The Treeing Tennesse Brindle is one of America’s own creations, being typical of the type of hound commonly used for hunting squirrel and raccoon in the Souther corners of the country.  They are a medium sized hound, smaller than others of its type, with a broad deep chest, straight and strong back and strong tail.  The legs are straight, muscular and well set for speed.  The head is flat domed, wide between the eyes and has a heavy muzzle.  The medium sized ears are set on high, and they have prominent dark eyes that are very expressive.  They have a keen desire to hunt, strong treeing instinct, good scenting capabilities and are fast, intelligent, and alert hunters.  Their voice is open on the trail, changing over to a coarse chop when they have treed their prey.

The approved colors of the smooth coat are brindle or black with brindle trim.  A small amount of white on the chest or toes is permissable.  Males stand 18 to 24 inches at the top of the withers and bitches are smaller at 16 to 22 inches in height.  Their weight is in proportion to their height.


Like most other coonhounds, the exact origins of the Treeing Tennessee Brindle are  not clearly known.  It is theorized that the forebears of this breed came from brindle colored treeing dogs from  the Appalchians, the Ozarks and points inbetween.

Rev. Earl Phillips, the founding father for the Treeing Tennessee Brindle Breeders Association, gathered information on the brindle colored Cur dog which had long been known and admired for their hunting and treeing abilities.  In 1967 the  Association was formed to specifically perserve and promote the Tennessee Brindle as a dog of great scenting power, an open trailer with a good voice, and retain the uncanny abilities of the Old Brindle Cuir, able to tree all kinds of game and yet remain compatible with humans and other dogs.. 

The Treeing Tennessee Brindle Breeders Association grew to a membership of over 500 in f30 states from 1967 to 1978, when they turned their records over to the American Coon Hunters Association.  Today, the breed is a member of the American Kennel Club’s Foundation Stock Service.

A Treeing Tennessee Brindle at Work


Said to have heart and try in abundance, these small hounds are intelligent, laid back and happy with their owners and other dogs.  They are excellent hunters that excel in speed and courage, yet make good companions.  They are particularly sensitive to neglect or abuse, and should be trained to hunt with consistency and gentle firmness.
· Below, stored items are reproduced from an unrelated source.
Calculated properties

MgIn2SiN4 (I-42m, #121), (001) biaxial strain, ε = +0.8%
functional: r²SCAN
hole eff. mass (directional harmonic avg.): 0.987 m_0
strain energy Es: 0.783 meV per atom
average of the two in-plane principal stresses (tension taken as positive): 1.311 GPa

ordered LuW0.5Mo0.5 (P4mm, #99), (100) biaxial strain, ε = -2%
functional: r²SCAN
DOS near EF (about ±0.2 eV): 0.718 states/eV per atom
Fermi velocity averaged over the Fermi surface: 3.707 10⁵ m/s
strain energy Es: 12.26 meV per atom
average of the two in-plane principal stresses (tension taken as positive): -4.401 GPa

PrGaO3 (Pm-3m)
functional: PBEsol
volume per atom: 11 Å^3/atom

Ti3Pd2NiGa2Al (Amm2, #38)
functional: SevenNet-0 (machine-learned potential)
remark: doubtful: it relaxed to a cell whose proportions differ from the given one's by over 8%
enthalpy of formation: -0.7 eV atom⁻¹

Nb2MoSiGe5 (C2, #5)
functional: PET-MAD-S 1.6 (machine-learned potential)
G_VRH: 119.5 GPa
Hill-averaged Young's modulus: 282.7 GPa
Hill-averaged Poisson ratio: 0.183
polycrystalline P-wave velocity: 6.193 km/s
polycrystalline transverse sound velocity: 3.858 km/s
Debye temperature (elastic): 508.0 K

WFeIr6 (P4/mmm, #123)
functional: vdW-DF-cx
remark: doubtful: it includes the strain energy of another functional's geometry
enthalpy of formation: -0.2 eV atom⁻¹

Sc3Ti3P2As3Sb (Cm, #8)
functional: HSE12s
DOS near EF (about ±0.4 eV): 0.342 states/eV per atom

ZnCu2Al3 (P4/mmm)
functional: r²SCAN
DOS near EF (about ±0.2 eV): 0.270 states/eV per atom

ε-MoO3, +4.5% shear, axes [100] and [010]
functional: B1WC
calculated VBM–CBM gap: 3.2 eV
measured: unstrained MoO3 (Pnma): optical gap 3.05 eV (direct edge, optical spectra)

Ag3TaSSe3 (R3m, #160), (11-20) biaxial strain, ε = +2%
functional: HSE06
calculated VBM–CBM gap: 2.4 eV

CdCrRh2 (P4/mmm)
functional: HSE06
Fermi velocity averaged over the Fermi surface: 5.559 10⁵ m/s
Hill-averaged Poisson ratio: 0.297
polycrystalline P-wave velocity: 5.483 km/s
polycrystalline transverse sound velocity: 2.947 km/s
Debye temperature (elastic): 404.2 K

ordered GeS0.5Te0.5 (R3m, #160)
functional: optB86b-vdW
volume per atom: 24 Å^3/atom

SbNS2Cl6 (Immm, #71), external pressure of 4 GPa
functional: HSE06+D3
volume per atom: 22 Å^3/atom
measured: SbNS2Cl6 (Immm) at ambient pressure: volume 26.22 Å³/atom (diffraction)

SrNa2SiTe4 (I222)
functional: SOGGA
CBM effective mass: 0.35 m_0

CrTe5 (Cmcm)
functional: r2SCAN+rVV10
volume per atom: 32 Å^3/atom

C8H6S2 (P21/c, #14), +0.75% axial strain in the [001] direction
functional: PBEsol+D3(BJ)
hole eff. mass (directional harmonic avg.): 4.940 m_0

DFT results

r2SCAN+rVV10 gives P63/mmc AuSn(10-11) on P42/nmc HfO2(101) (remark: this method failed a lab check: work of separation) a work of separation of 0.634 J/m².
Calculated properties

Calculations on Zr2PtNiGe2 in R3m with MACE-MPA-0 (machine-learned potential) yield a volume per atom of 18.5 A^3/atom.
With DFT (PBEsol), we obtain for monoclinic BaY₂O₃ in C2/m a volume per atom of 15.4 A^3/atom.
Calculations on trigonal MgPb₂S₃ in P3m1 with AM05 yield a volume per atom of 30.0 A^3/atom.
Calculations on tetragonal MoNi₃Zn₂ in P4/mmm with r²SCAN+rVV10 yield a volume per atom of 11.9 A^3/atom.
Calculations on rhombohedral CaYIr₃Rh in R3m with PET-OMAD-S (machine-learned potential) yield a volume per atom of 17.4 A^3/atom.
Calculations on HfSiO4 in P4/nbm with r²SCAN+D3(BJ)-ATM yield a volume per atom of 9.6 A^3/atom. As measured, HfSiO4 (I41/amd) has a volume of 10.73 Å³/atom (diffraction).
With DFT (LDA), we obtain for tetragonal Sc₃InAlN₅ in I4mm a volume per atom of 10.8 A^3/atom.
Calculations on hexagonal TaAl in P-6m2 with vdW-DF yield a volume per atom of 17.7 A^3/atom.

Not much information is available as of yet as to health issues affecting the Treeing Tennessee Brindle


The Treeing Tennessee Brindle is not a breed that will adapt well to apartment life.  He belongs in suburban or rural areas where he has room to exercise consistently.    As with all hunting hounds, he should be allowed to roam freely in a large, safely enclosed areas when off leash, or be owned by those who choose to have an excellent hunting companion.